The Newspaper Publishers Association (NPA) issued a statement yesterday saying the BBC's ambitions were a threat to what is seen as an important source of revenue for media organisations as people increasingly receive their news via Apple iPhones and other handheld devices. The Corporation hopes to launch a BBC News "app" in April, followed by a BBC Sport service the following month, in time for the build up to the football World Cup in South Africa.
The NPA, which believes the competition would reduce the likelihood of consumers paying for news and information services from commercial providers, said it would try to block the launch of the BBC products by appealing to the BBC Trust and the Department of Culture, Media and Sport.
David Newell, the NPA's director, said: "Not for the first time, the BBC is preparing to muscle into a nascent market and trample over the aspirations of commercial news providers. At a time when the BBC is facing unprecedented levels of criticism over its expansion, and when the wider industry is investing in new models, it is extremely disappointing that the Corporation plans to launch services that would throw into serious doubt the commercial sector's ability to make a return on its investment, and therefore its ability to support quality journalism."
Tensions have been steadily growing between the press and the BBC because the scale of the Corporation's journalistic output on its website has been identified by many media companies as an inhibitor to opportunities to persuade internet users to pay for news. The criticisms have increased as Rupert Murdoch's News Corp media empire has signalled its intention to charge for access to all its newspaper websites later this year. Other specialist publications have also abandoned free provision of content, in order to charge consumers for online subscriptions.
Some newspapers had identified mobile phone applications as a new way of generating revenue. The Independent's app is available for free but the Guardian, in spite of a commitment to maintain free access to its website, is charging £2.39 for its app.

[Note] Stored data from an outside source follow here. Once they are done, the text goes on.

Calculated properties

With LDA, we obtain for W$_4$Cu in I4/mmm, no. 139 (remark: doubtful: it includes the strain energy of another functional's geometry) a formation energy of 0.3 eV/atom.
With r2SCAN, we obtain for BaCa$_3$Te$_4$ in Pm-3m, no. 221 a formation energy of -1.9 eV/atom.
With HSE06, we obtain for MoNiGa in I4mm, no. 107 a formation energy of -0.1 eV/atom.
Calculations on Sr$_2$CaAlN$_3$ in P4/mmm, no. 123 with rVV10 (remark: doubtful: it includes the strain energy of another functional's geometry) yield a formation energy of -0.8 eV/atom.
With LDA, we obtain for Cd4SSeTe2 in Cm (remark: doubtful: it includes the strain energy of another functional's geometry) a formation energy of -0.4 eV/atom.
Calculations on Sc$_2$SSe$_2$ in Immm, no. 71 with MACE-MPA-0 (machine-learned potential) yield a formation energy of -1.8 eV/atom.
Calculations on Ag$_4$Pb$_2$S$_2$Te$_3$Se in P1, no. 1 with PET-OMat-S (machine-learned potential) yield a formation energy of -0.1 eV/atom.
Calculations on AuCd-type MoPt with RPA@r2SCAN yield a formation energy of -0.4 eV/atom.
With HSE06, we obtain for RbAlC2O6 in R-3 a formation energy of -2.0 eV/atom.
With LDA, we obtain for NiAuSn$_2$ in P-3m1, no. 164 a formation energy of -0.3 eV/atom.
With r2SCAN-L, we obtain for Ca$_2$CuIn in P4/mmm, no. 123 a formation energy of -0.3 eV/atom.
With PET-OMat-S (machine-learned potential), we obtain for NiPt$_2$Pd in P4/mmm, no. 123 a formation energy of -0.1 eV/atom.
Calculations on CaBe$_2$P$_2$ in P-3m1, no. 164 with PBEsol yield a formation energy of -0.8 eV/atom.
With LDA, we obtain for TiZrPbSe$_6$ in R3, no. 146 (remark: doubtful: it includes the strain energy of another functional's geometry) a formation energy of -0.8 eV/atom.
With PBEsol, we obtain for AgNiP in F-43m a formation energy of 0.0 eV/atom.
Calculations on SbInO$_3$ in Pnma, no. 62 with r2SCAN+D4 (remark: doubtful: it includes the strain energy of another functional's geometry) yield a formation energy of -1.6 eV/atom.
Calculations on aluminium monoselenide in Fm-3m, no. 225 with RPA@r2SCAN yield a formation energy of -0.5 eV/atom.
With HSE06, we obtain for Y$_2$IrNi$_3$ in R-3m, no. 166 (remark: doubtful: it includes the strain energy of another functional's geometry) a formation energy of -0.5 eV/atom.
With AM05, we obtain for TiWCu$_2$Ge$_4$ in P4mm, no. 99 (remark: doubtful: it includes the strain energy of another functional's geometry) a formation energy of -0.2 eV/atom.
Calculations on SrBaTi$_2$N$_4$ in P4mm, no. 99 with PET-OMat-S (machine-learned potential) yield a formation energy of -1.4 eV/atom.
Calculations on Cs2AuAlH6 in Cm with rev-vdW-DF2 (remark: doubtful: it includes the strain energy of another functional's geometry) yield a formation energy of -0.3 eV/atom.
Calculations on Bi4Te3S3 in Pmn21 with optB86b-vdW (remark: doubtful: it includes the strain energy of another functional's geometry) yield a formation energy of -0.3 eV/atom.
Calculations on BaCaGa in P4/nmm, no. 129 with vdW-DF3-opt2 yield a formation energy of -0.3 eV/atom.
Calculations on Cs$_2$KAlH$_6$ in Fm-3m, no. 225 with MS2 (remark: doubtful: it includes the strain energy of another functional's geometry) yield a formation energy of -0.4 eV/atom.
Calculations on RbKH2 in R3m with SevenNet-0 (machine-learned potential) yield a formation energy of -0.2 eV/atom.
With r2SCAN+rVV10, we obtain for ScTiCu$_4$Al$_2$ in P4/mmm, no. 123 a formation energy of -0.4 eV/atom.
Calculations on Au$_2$Cu in I4/mcm, no. 140 with PBEsol yield a formation energy of 0.0 eV/atom.
With optB86b-vdW, we obtain for Ba$_2$Ca$_2$Ag$_4$As$_3$P in Cm, no. 8 (remark: doubtful: it includes the strain energy of another functional's geometry) a formation energy of -0.8 eV/atom.
Calculations on BaMgZn$_2$Al$_2$ in P-3m1, no. 164 with GAM yield a formation energy of 0.2 eV/atom.
With HSE06, we obtain for BeB$_2$C$_2$ in Pnnm, no. 58 a formation energy of 0.0 eV/atom.
Calculations on ScTi$_3$N$_4$ in Cmmm, no. 65 with OFR2 yield a formation energy of -2.0 eV/atom.
Calculations on CaMgCu in P4/nmm with TM (remark: doubtful: it includes the strain energy of another functional's geometry) yield a formation energy of 0.0 eV/atom.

Mr Newell said: "The impact of the BBC's existing online presence is well known. However, this is a very different and particular case. The market for iPhone news apps is a unique and narrow commercial space, which means that the potential for market distortion by the BBC is much greater. This is not, as the BBC argues, an extension of its existing online service, but an intrusion into a tightly defined, separate market."
The BBC Trust, the Corporation's governing body, has previously intervened to curtail its ambitions. It blocked the Corporation from supplying video footage to its local news sites after regional newspaper groups complained.

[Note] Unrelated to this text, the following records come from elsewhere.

Calculated properties

RS-DDH gives Ca2Ga2O5 (space group Ima2) a calculated maximum gap around the Fermi energy of 4.959 eV and a calculated energy of the lowest unoccupied state relative to the highest occupied state of 4.959 eV.

DFT-r2SCAN gives neutral H(i) in Na2SVO4F3 (space group P-1) (calculated in a cell of 44 atoms) a calculated maximum gap around the Fermi energy of 1.279 eV and a calculated energy of the lowest unoccupied state relative to the highest occupied state of 0.000 eV.

DFT-HSE06 gives Zn(Cd) in Rb2MgCdF6 (space group Fm-3m) (1-in-4 replacement) a calculated maximum gap around the Fermi energy of 7.401 eV and a calculated energy of the lowest unoccupied state relative to the highest occupied state of 7.401 eV.

HSE06+D3(BJ) gives neutral O(i) in Zr3SSe5 (space group P3m1) (calculated in a cell of 36 atoms) a calculated maximum gap around the Fermi energy of 0.629 eV and a calculated energy of the lowest unoccupied state relative to the highest occupied state of 0.629 eV.

HSE06+D3(BJ) predicts that neutral Si(Zn) in ZnSiN2 (space group R3m) (calculated in a cell of 28 atoms) has a calculated maximum gap around the Fermi energy of 2.316 eV and a calculated energy of the lowest unoccupied state relative to the highest occupied state of 2.316 eV.

DD-PBE0 predicts that MgCu2SiS4 (space group Pmn21) has a calculated maximum gap around the Fermi energy of 3.088 eV and a calculated energy of the lowest unoccupied state relative to the highest occupied state of 3.088 eV. Measurements on MgCu2SiS4 (Pmn21) find a band gap of 3.2 eV (powder, UV/Vis/NIR diffuse reflectance).

AM05 predicts that Li5AuO4 (space group C2/m) has a calculated maximum gap around the Fermi energy of 2.099 eV and a calculated energy of the lowest unoccupied state relative to the highest occupied state of 2.099 eV.

DD-RSH-CAM predicts that RbMgAuTe2 (space group C2/m) has a calculated maximum gap around the Fermi energy of 3.381 eV and a calculated energy of the lowest unoccupied state relative to the highest occupied state of 3.381 eV.

TM predicts that neutral Va(O) (site 1 of 3) in K2TaNbO6 (space group Imm2) (calculated in a cell of 30 atoms) (remark: doubtful: the moment doesn't fit the electron count, so bands are partly filled on this k-mesh) has a calculated maximum gap around the Fermi energy of 2.068 eV and a calculated energy of the lowest unoccupied state relative to the highest occupied state of 0.000 eV. When undoped KTa0.5Nb0.5O3 (alloy) is measured, the band gap is 3.6 eV.

HSE06+SOC gives AgCdAlTe3 (space group Cm) a calculated maximum gap around the Fermi energy of 1.207 eV and a calculated energy of the lowest unoccupied state relative to the highest occupied state of 1.207 eV.

PBEsol+U predicts that neutral Va(S) (site 1 of 3) in CdZnSSe (space group Pmm2) (calculated in a cell of 24 atoms) has a calculated maximum gap around the Fermi energy of 0.949 eV and a calculated energy of the lowest unoccupied state relative to the highest occupied state of 0.949 eV. In experiments on Cd0.5Zn0.5S0.5Se0.5 (wurtzite, P63mc), the band gap is 2.43 eV (film, 300 K, optical transmission).

DFT-HSE06 predicts that Y(Sr) in SrO2 (space group Cmcm) (1-in-12 replacement) has a calculated maximum gap around the Fermi energy of 3.037 eV, a calculated energy of the lowest unoccupied state relative to the highest occupied state of 3.037 eV, a net spin magnetization integrated over the cell of 1 μB and a highest spin magnetic moment among all atomic sites of 0.501 μB.

MN12-SX predicts that InGa3Al4As8 (space group Pm) has a calculated maximum gap around the Fermi energy of 1.588 eV and a calculated energy of the lowest unoccupied state relative to the highest occupied state of 1.588 eV.

rev-vdW-DF2 predicts that neutral O(i) in HfSn2S3Se3 (space group R3) (calculated in a cell of 36 atoms) has a calculated maximum gap around the Fermi energy of 0.402 eV and a calculated energy of the lowest unoccupied state relative to the highest occupied state of 0.402 eV.

DFT (LDA) gives S substituting for Se (site 2 of 2) in MgSe (space group Pmmn) (4.17% S) a calculated maximum gap around the Fermi energy of 2.250 eV and a calculated energy of the lowest unoccupied state relative to the highest occupied state of 2.250 eV. When undoped MgSe (zinc blende, F-43m) is measured, the band gap is 4.05 eV (300 K).

DFT-PBEsol gives BaCrO4 (space group I41/a) a calculated maximum gap around the Fermi energy of 2.589 eV and a calculated energy of the lowest unoccupied state relative to the highest occupied state of 2.589 eV. When BaCrO4 (Pnma) is measured, the band gap is 2.63 eV (powder, UV-visible diffuse reflectance).

TPSSh gives Ge(Nb) in B-Nb2O5 (1-in-8 replacement) (remark: doubtful) a calculated maximum gap around the Fermi energy of 1.944 eV. In the lab, undoped Nb2O5 (phase not stated) shows a band gap of 3.49 eV (approximate).

DFT-PBEsol gives neutral Li(Si) in Li2In2SiS6 (space group Cc) (calculated in a cell of 44 atoms) a calculated maximum gap around the Fermi energy of 1.454 eV and a calculated energy of the lowest unoccupied state relative to the highest occupied state of 0.242 eV. Experiment gives undoped Li2In2SiS6 (Cc) a band gap of 3.61 eV (powder).

GW (G0W0@PBEsol) gives Sb(Bi) (site 1 of 2) in BiS2 (space group C2/m) (1-in-12 replacement) a calculated maximum gap around the Fermi energy of 1.403 eV and a calculated energy of the lowest unoccupied state relative to the highest occupied state of 1.403 eV. In the lab, undoped BiS2 (C2/m) shows an optical gap of 1.1 eV (at an unstated temperature, by UV-Vis-NIR spectroscopy).

RS-DDH gives a neutral Se vacancy (site 7 of 7) in In8Se7S (space group P3m1) (48-atom cell) a calculated maximum gap around the Fermi energy of 1.031 eV and a calculated energy of the lowest unoccupied state relative to the highest occupied state of 1.031 eV.

DFT-HSE06 gives In(Cd) (site 2 of 2) in Cd2AlBiO6 (space group R3) (1-in-8 replacement) (remark: doubtful) a calculated maximum gap around the Fermi energy of 1.926 eV.

HSE12s gives neutral Si(Ti) (site 3 of 3) in HfTi3Si2C6 (space group P3m1) (calculated in a cell of 48 atoms) a calculated maximum gap around the Fermi energy of 1.689 eV and a calculated energy of the lowest unoccupied state relative to the highest occupied state of 1.689 eV.

M05-2X gives P(N) (site 3 of 6) in Sc4In3AlN8 (space group Pmm2) (1-in-16 replacement) a calculated maximum gap around the Fermi energy of 3.808 eV and a calculated energy of the lowest unoccupied state relative to the highest occupied state of 3.808 eV.

r2SCAN0 predicts that C(O) (site 4 of 5) in triclinic CaGe2O5 (doped with 10% carbon) has a calculated maximum gap around the Fermi energy of 4.334 eV, a calculated energy of the lowest unoccupied state relative to the highest occupied state of 4.334 eV, a net spin magnetization integrated over the cell of 2 μB and a highest spin magnetic moment among all atomic sites of 1.095 μB.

The BBC is under pressure from politicians as well as commercial rivals over the scale and cost of its operations, and its director general Mark Thompson is conducting a strategic review of which services are needed. In a speech in November, he said there would be "reductions in some kinds of programmes and content" including a look at the "current scope of our website".

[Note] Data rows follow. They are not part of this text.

Calculated properties

amorphous indium gallium zinc oxide with an atomic ratio of In:Ga:Zn = 1:1:2, H atom (neighbours Zn at 1.67 Å (which has 4 O), In at 2.19 Å (5 O); nearest O at 2.17 and 2.40 Å) with the most spin in its sphere at interstitial H (charge 0; as H on metal; nearest metals Zn at 1.7 Å, In at 2.2 Å, Zn at 2.4 Å, Zn at 2.6 Å and Zn at 3.2 Å) / LAK on r2SCAN geometries (remark: a learned potential made the glass; the structure isn't a minimum in HSE06; this form is never the stable one in HSE06) / A$_{iso}$(¹H) 717 MHz / smallest-magnitude eigenvalue of the ¹H hyperfine matrix 714 MHz / ¹H HFCC (intermediate-magnitude principal component) 717 MHz / principal ¹H hyperfine coupling constant of greatest magnitude 721 MHz
am-InGaZnO$_{4}$, H atom (neighbours Zn at 1.97 Å (which has 4 O); nearest O at 2.06 and 2.45 Å) with the most spin in its sphere at interstitial H (charge 0; as H on metal; nearest metals Zn at 2.0 Å, Ga at 2.5 Å, Zn at 2.6 Å, Ga at 2.8 Å and Ga at 3.2 Å) / LAK on r2SCAN geometries (remark: a learned potential made the glass; the structure isn't a minimum in HSE06; this form is never the stable one in HSE06) / A$_{iso}$(¹H) 1128 MHz / smallest-magnitude eigenvalue of the ¹H hyperfine matrix 1122 MHz / ¹H HFCC (intermediate-magnitude principal component) 1129 MHz / principal ¹H hyperfine coupling constant of greatest magnitude 1133 MHz
amorphous ternary oxide containing gallium and zinc in a mole ratio of 5 to 1, H atom (neighbours Ga at 1.59 Å (which has 4 O); nearest O at 2.53 and 2.57 Å) at an O vacancy holding one H (charge 0; as H on metal; the missing O was bonded to 3 Ga; nearest metals Ga at 1.6 Å, Ga at 1.7 Å, Ga at 1.9 Å, Zn at 3.2 Å and Ga at 3.3 Å) / LAK on r2SCAN geometries (remark: not checked against measurements; a learned potential made the glass; this form is never the stable one in HSE06) / A$_{iso}$(¹H) 14.8 MHz / smallest-magnitude eigenvalue of the ¹H hyperfine matrix 12.7 MHz / ¹H HFCC (intermediate-magnitude principal component) 12.7 MHz / principal ¹H hyperfine coupling constant of greatest magnitude 19.1 MHz
amorphous indium gallium zinc oxide with an atomic ratio of In:Ga:Zn = 1:2:1, H atom (neighbours In at 1.79 Å (which has 5 O), Ga at 2.02 Å (5 O), Zn at 2.04 Å (4 O); nearest O at 2.37 and 2.41 Å) at an O vacancy holding one H (charge 0; as H on metal; the missing O was bonded to 1 In and 2 Ga; nearest metals In at 1.5 Å, Ga at 1.8 Å, Zn at 2.3 Å, Ga at 2.8 Å and Zn at 3.7 Å) / HSE06 on r2SCAN geometries (remark: not checked against measurements; a learned potential made the glass; this form is never the stable one in HSE06) / A$_{iso}$(¹H) 18 MHz / smallest-magnitude eigenvalue of the ¹H hyperfine matrix 17.0 MHz / ¹H HFCC (intermediate-magnitude principal component) 17.3 MHz / principal ¹H hyperfine coupling constant of greatest magnitude 19.6 MHz
amorphous indium gallium zinc oxide with an atomic ratio of In:Ga:Zn = 3:1:2, H atom (neighbours In at 1.86 Å (which has 4 O), In at 2.01 Å (5 O); nearest O at 2.75 and 2.77 Å) at an O vacancy holding two H (charge +1; as two H on metals; the missing O was bonded to 2 In, 1 Ga and 1 Zn; nearest metals In at 2.1 Å, In at 2.1 Å, Ga at 2.3 Å, Zn at 2.8 Å and Ga at 3.3 Å) / r2SCAN (remark: a learned potential made the glass; this form is never the stable one in HSE06) / A$_{iso}$(¹H) 2.6 MHz / smallest-magnitude eigenvalue of the ¹H hyperfine matrix 0.6 MHz / ¹H HFCC (intermediate-magnitude principal component) 1.1 MHz / principal ¹H hyperfine coupling constant of greatest magnitude 6.1 MHz
amorphous ternary oxide containing gallium and zinc in a mole ratio of 1 to 1, H atom (neighbours Zn at 1.68 Å (which has 3 O), Ga at 2.08 Å (4 O); nearest O at 2.41 and 2.53 Å; H at 1.52 Å) with the most spin in its sphere at an O vacancy holding two H (charge +1; as two H on metals; the missing O was bonded to 2 Ga and 1 Zn; nearest metals Ga at 2.0 Å, Zn at 2.0 Å, Ga at 2.4 Å, Zn at 3.1 Å and Ga at 3.2 Å) / HSE06 on r2SCAN geometries (remark: a learned potential made the glass; the structure isn't a minimum in HSE06; this form is never the stable one in HSE06) / A$_{iso}$(¹H) 621 MHz / smallest-magnitude eigenvalue of the ¹H hyperfine matrix 617 MHz / ¹H HFCC (intermediate-magnitude principal component) 621 MHz / principal ¹H hyperfine coupling constant of greatest magnitude 624 MHz
amorphous ternary oxide containing indium and gallium in a mole ratio of 1 to 5, H atom (neighbours Ga at 1.66 Å (which has 4 O), Ga at 1.77 Å (4 O); nearest O at 2.62 and 2.66 Å) at an O vacancy holding one H (charge 0; as H on metal; the missing O was bonded to 3 Ga; nearest metals Ga at 1.8 Å, Ga at 1.8 Å, Ga at 2.4 Å, Ga at 3.4 Å and Ga at 3.5 Å) / LAK on r2SCAN geometries (remark: not checked against measurements; a learned potential made the glass; this form is never the stable one in HSE06) / A$_{iso}$(¹H) 5.7 MHz / smallest-magnitude eigenvalue of the ¹H hyperfine matrix 4.6 MHz / ¹H HFCC (intermediate-magnitude principal component) 5.1 MHz / principal ¹H hyperfine coupling constant of greatest magnitude 7.4 MHz
amorphous indium gallium zinc oxide with an atomic ratio of In:Ga:Zn = 2:1:1, H atom (neighbours In at 1.86 Å (which has 4 O); nearest O at 2.43 and 2.69 Å) with the most spin in its sphere at interstitial H (charge 0; as H on metal; nearest metals In at 1.9 Å, Ga at 2.5 Å, In at 3.0 Å, Zn at 3.2 Å and In at 3.3 Å) / HSE06 on r2SCAN geometries (remark: a learned potential made the glass; the structure isn't a minimum in HSE06; this form is never the stable one in HSE06) / A$_{iso}$(¹H) 855 MHz / smallest-magnitude eigenvalue of the ¹H hyperfine matrix 852 MHz / ¹H HFCC (intermediate-magnitude principal component) 854 MHz / principal ¹H hyperfine coupling constant of greatest magnitude 858 MHz
amorphous ternary oxide containing indium and zinc in a mole ratio of 1 to 2, H atom (neighbours Zn at 1.69 Å (which has 4 O), Zn at 1.80 Å (4 O); nearest O at 2.32 and 2.52 Å) at interstitial H (charge 0; as H on metal; nearest metals Zn at 1.7 Å, Zn at 1.8 Å, Zn at 2.9 Å, In at 3.1 Å and Zn at 3.2 Å) / LAK on r2SCAN geometries (remark: a learned potential made the glass; this form is never the stable one in HSE06) / A$_{iso}$(¹H) 490 MHz / smallest-magnitude eigenvalue of the ¹H hyperfine matrix 489 MHz / ¹H HFCC (intermediate-magnitude principal component) 490 MHz / principal ¹H hyperfine coupling constant of greatest magnitude 492 MHz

But the BBC's director of future media and technology, Erik Huggers, is likely to argue that the Corporation will merely be making available to licence fee payers the content they have already funded. When he announced the new mobile services earlier this week at the Mobile World Congress in Barcelona, Mr Huggers said: "It's been 12 years since the launch of BBC Online, but as media converges and technology accelerates, licence fee payers are increasingly using handheld devices. They tell us they want to access the digital services they've paid for at a time and place that suits them."